Further detailing, at 9:30 Thursday, December 2nd, the State resumed offering its evidence in chief (Tr. 655); at 12:30 noon, December 2nd, the Court recessed until 1:30 (Tr. 749), at which time the State resumed offering its evidence in chief. The State rested its case at 3:15 p.m. on December 2nd (Tr. 826); and the Court then recessed until 9:30 a.m. Friday, December 3rd, at which time the Court reconvened and five pages of the transcript are consumed with motions made by the defendant (Tr. 827-832). The witnesses for the defendant testified (Tr. 832-878). There were the instructions, the argument, and the verdict returned on December 3, 1965 (Tr. 36).
Thus, the appellant had from some time in the. morning of December 1st until December 3rd to obtain a subpoena or an attachment to have these witnesses brought into Court; and there is nothing in the record to show that any such was done or attempted. Rather, in Assignment No. 13 in the motion for new trial (Tr. 40), the appellant complains that the testimony of these witnesses should not have been introduced.
My first point is that the appellant showed absolutely no diligence to get these witnesses and, in the absence of diligence, he would not be entitled to a new trial; and if not entitled to a new trial, certainly he should not be entitled to proceed under Criminal Procedure Rule No.l.
II.
My second reason relates to delay. After our Opinion in this case on October 31, 1966, the appellant filed a petition for rehearing and, in the alternate, prayed for right to proceed under Criminal Procedure Rule No. 1. Here is what the appellant’s pleading says:
“In the alternative and should this Honorable Court deny appellant’s petition for rehearing and the relief herein sought, the appellant respectfully moves the court for permission to proceed under Criminal Procedure Rule No. 1 so that he can collaterally attack his sentence, which is .invalid by reason of the deliberate suppression of evidence by the prosecution and the agencies of state government. In support of said alternative petition, as an exhibit thereto, and as a part hereof as though .set out word for word and line for line herein, is the affidavit in deposition form of the witness Mary Louise Roberts, which affidavit constitutes newly discovered evidence and further proof positive that the State has, did, and still is unlawfully suppressing evidence favorable to the accused so as to entitle the appellant to a hearing in the trial court or a proper tribunal on a motion to vacate the sentence based on the issue of suppression of evidence; that said unlawful suppression of evidence by the prosecution and agencies of government in threatening, intimidating, and by coercion rendering unavailable testimony of a material witness constitutes a denial of due process, and deprived the appellant of a fair and impartial trial in violation of his rights under the Fifth, Sixth, and Fourteenth Amendments to the United States Constitution. This newly discovered evidence was not available to the appellant at or during the course of the trial. ’ ’
To support the statements above copied, the appellant filed in this Court on November 10, 1966, a 35-page question and answer statement of Mary Louise Roberts which was taken on July 11, 1966 between 4:30 p.m. and 5:20 p.m. in the office of the appellant’s counsel. Besides the stenographer and the Notary Public, there were present at the giving of said statement the attorneys for the appellant and R. Eugene Bailey, as representing the witness, Mary Louise Roberts. The appellant had all this information on July 11, 1966, but never mentioned it to this Court until after our decision on October 31,1966. He thus kept his “ace in the hole” until after we had affirmed the conviction and then belatedly attempts to assert some claimed right under Criminal Procedure Rule No. 1. He says that it was “newly discovered evidence.” As previously shown, he exercised no diligence to get this evidence and should not now prevail in this belated effort, after he had chanced the result of his appeal without telling the Court of what he had. This is my second reason for voting to refuse the appellant any right to proceed under Criminal Procedure Eule No. 1.
════
Action item:
Using the court opinion on the appellant's diligence and delay, answer these three questions.
1. At what time did the State rest its case on December 2nd?
2. Which assignment in the motion for new trial complains that the testimony of the witnesses should not have been introduced?
3. How many pages long was the question and answer statement of Mary Louise Roberts that was filed on November 10, 1966?

Exercise data:
════
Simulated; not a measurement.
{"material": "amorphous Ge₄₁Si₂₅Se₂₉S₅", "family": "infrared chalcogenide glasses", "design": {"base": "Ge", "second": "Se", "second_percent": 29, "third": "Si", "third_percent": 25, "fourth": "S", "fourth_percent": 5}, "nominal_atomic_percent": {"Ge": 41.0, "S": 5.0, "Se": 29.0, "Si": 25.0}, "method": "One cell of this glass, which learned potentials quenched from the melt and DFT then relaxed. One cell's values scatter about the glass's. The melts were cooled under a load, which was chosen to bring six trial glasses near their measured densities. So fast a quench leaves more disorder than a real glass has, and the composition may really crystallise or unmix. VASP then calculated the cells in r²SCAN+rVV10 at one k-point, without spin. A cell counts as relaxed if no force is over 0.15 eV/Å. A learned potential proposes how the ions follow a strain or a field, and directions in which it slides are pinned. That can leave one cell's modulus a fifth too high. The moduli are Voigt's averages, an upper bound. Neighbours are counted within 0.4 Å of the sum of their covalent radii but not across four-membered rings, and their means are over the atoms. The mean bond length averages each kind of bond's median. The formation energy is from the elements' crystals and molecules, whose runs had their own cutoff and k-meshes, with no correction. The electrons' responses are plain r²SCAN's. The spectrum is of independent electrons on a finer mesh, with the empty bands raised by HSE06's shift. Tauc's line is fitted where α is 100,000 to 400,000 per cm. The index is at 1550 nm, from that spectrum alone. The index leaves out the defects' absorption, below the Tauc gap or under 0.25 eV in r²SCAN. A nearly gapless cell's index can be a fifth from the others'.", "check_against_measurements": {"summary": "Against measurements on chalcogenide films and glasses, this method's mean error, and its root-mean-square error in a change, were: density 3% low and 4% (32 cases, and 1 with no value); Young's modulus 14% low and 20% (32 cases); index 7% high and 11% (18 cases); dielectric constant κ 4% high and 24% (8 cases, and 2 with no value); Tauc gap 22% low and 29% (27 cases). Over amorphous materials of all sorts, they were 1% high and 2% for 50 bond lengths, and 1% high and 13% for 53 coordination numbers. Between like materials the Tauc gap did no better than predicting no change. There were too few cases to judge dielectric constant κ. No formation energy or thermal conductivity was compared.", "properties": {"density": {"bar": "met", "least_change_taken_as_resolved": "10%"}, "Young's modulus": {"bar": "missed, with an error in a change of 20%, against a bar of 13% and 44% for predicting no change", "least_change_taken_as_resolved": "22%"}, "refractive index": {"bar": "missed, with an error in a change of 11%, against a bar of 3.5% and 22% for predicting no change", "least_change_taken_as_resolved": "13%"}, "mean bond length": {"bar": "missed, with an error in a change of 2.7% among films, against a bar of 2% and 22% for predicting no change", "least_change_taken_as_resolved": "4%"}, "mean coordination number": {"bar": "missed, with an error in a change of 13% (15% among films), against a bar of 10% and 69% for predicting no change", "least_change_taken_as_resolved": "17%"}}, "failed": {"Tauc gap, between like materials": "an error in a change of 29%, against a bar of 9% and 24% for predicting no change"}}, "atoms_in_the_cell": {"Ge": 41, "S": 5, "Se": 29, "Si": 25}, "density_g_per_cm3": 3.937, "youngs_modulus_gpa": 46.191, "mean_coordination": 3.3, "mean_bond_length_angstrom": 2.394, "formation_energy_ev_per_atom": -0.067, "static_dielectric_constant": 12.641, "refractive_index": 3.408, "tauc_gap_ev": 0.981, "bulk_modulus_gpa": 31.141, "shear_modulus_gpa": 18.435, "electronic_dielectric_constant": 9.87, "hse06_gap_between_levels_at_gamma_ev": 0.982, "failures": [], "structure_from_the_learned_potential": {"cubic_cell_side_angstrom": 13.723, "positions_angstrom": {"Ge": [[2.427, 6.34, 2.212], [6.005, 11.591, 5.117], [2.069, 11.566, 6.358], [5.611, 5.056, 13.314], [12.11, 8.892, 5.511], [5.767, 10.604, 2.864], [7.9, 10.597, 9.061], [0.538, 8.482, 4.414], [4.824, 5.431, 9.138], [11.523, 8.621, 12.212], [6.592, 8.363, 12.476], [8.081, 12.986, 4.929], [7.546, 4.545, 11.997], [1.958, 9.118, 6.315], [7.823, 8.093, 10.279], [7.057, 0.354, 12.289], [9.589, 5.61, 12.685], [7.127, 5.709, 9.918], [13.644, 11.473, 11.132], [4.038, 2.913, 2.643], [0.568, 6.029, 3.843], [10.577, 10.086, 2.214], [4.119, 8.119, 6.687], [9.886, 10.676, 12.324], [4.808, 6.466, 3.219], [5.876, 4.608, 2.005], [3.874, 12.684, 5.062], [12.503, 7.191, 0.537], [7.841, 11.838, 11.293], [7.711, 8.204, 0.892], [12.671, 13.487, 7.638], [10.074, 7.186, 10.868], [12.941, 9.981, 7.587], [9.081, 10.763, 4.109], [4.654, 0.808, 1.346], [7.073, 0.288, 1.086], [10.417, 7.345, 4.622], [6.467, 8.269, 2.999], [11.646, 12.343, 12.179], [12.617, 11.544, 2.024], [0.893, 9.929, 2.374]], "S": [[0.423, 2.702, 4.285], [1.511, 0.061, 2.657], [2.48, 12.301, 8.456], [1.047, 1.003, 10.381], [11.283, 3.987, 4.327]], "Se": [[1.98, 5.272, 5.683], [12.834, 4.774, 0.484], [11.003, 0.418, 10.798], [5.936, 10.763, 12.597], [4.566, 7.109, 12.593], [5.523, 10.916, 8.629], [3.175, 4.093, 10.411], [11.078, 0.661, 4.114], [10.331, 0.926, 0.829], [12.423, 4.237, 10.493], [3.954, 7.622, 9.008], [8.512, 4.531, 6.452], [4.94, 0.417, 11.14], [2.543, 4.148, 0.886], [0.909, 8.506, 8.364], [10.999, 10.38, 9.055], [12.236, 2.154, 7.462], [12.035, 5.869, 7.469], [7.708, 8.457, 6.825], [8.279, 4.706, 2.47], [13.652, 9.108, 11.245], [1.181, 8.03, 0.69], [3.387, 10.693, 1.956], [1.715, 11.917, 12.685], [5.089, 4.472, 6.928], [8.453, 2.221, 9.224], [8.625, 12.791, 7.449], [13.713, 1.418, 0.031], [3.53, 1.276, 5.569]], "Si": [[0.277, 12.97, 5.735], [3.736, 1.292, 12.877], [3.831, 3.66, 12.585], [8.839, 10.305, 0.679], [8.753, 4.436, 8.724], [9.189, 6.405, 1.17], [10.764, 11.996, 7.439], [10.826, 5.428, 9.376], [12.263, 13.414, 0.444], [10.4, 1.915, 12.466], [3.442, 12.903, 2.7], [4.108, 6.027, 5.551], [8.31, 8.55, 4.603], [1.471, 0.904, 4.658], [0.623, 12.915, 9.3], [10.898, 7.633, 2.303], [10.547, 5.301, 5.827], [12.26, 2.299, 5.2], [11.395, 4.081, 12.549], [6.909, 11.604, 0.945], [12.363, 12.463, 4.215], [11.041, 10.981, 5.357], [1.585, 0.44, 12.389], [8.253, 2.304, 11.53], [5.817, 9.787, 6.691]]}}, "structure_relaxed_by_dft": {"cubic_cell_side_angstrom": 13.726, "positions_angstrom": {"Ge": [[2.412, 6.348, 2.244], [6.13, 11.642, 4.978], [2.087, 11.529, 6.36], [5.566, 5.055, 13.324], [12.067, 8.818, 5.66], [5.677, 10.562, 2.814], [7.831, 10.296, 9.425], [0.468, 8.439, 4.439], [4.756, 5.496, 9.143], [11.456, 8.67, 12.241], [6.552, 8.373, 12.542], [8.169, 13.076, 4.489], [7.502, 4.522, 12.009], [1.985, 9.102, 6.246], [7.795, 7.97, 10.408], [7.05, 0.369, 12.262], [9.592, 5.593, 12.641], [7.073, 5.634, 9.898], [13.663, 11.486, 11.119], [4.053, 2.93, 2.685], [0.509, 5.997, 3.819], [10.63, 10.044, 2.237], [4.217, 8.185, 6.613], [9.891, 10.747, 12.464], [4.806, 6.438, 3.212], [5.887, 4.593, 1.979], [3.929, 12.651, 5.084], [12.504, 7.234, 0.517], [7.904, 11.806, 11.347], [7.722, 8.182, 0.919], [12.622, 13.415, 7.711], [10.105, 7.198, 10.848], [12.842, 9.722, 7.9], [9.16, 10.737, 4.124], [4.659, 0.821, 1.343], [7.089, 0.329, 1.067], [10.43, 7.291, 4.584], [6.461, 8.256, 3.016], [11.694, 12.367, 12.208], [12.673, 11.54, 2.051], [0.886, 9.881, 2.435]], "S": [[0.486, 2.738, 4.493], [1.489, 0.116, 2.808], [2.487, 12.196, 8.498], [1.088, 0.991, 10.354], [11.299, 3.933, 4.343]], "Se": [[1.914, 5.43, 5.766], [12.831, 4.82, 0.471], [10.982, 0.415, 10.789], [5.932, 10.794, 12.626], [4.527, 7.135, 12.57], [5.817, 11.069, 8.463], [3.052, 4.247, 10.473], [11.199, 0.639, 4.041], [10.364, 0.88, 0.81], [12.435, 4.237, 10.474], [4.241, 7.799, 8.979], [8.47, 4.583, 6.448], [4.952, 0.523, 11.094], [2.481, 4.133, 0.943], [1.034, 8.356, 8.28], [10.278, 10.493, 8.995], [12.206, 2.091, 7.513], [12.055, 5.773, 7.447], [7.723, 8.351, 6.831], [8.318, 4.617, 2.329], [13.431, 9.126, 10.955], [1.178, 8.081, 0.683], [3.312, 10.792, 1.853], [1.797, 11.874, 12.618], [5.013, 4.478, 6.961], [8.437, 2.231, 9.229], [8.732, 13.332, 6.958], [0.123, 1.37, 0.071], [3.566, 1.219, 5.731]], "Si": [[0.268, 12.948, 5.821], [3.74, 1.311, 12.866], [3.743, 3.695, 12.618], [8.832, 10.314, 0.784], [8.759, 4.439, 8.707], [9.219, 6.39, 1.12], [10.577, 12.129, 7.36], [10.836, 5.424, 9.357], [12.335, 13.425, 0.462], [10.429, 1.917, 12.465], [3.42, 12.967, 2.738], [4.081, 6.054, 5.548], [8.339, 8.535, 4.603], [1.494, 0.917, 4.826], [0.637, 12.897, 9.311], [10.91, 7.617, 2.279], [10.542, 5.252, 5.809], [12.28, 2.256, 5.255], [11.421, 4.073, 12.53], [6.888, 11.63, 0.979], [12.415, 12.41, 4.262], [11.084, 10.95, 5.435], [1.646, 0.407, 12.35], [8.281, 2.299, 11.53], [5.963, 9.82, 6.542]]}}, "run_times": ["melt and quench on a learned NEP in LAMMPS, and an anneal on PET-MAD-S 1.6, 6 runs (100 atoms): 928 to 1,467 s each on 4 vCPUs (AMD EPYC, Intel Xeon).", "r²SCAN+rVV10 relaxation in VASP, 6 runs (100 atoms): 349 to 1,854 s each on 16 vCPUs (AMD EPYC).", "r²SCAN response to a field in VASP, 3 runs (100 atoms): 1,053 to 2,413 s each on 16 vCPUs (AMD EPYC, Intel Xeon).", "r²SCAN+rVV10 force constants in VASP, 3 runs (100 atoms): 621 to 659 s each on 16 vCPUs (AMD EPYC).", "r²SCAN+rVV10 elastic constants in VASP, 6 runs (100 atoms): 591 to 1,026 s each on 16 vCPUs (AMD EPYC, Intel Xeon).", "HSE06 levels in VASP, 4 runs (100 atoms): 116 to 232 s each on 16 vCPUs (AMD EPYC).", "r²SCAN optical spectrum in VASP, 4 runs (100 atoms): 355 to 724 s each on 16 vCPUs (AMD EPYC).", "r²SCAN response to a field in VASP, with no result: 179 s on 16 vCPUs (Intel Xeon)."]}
════
Task response:
1. 3:15 p.m.
2. Assignment No. 13
3. 35 pages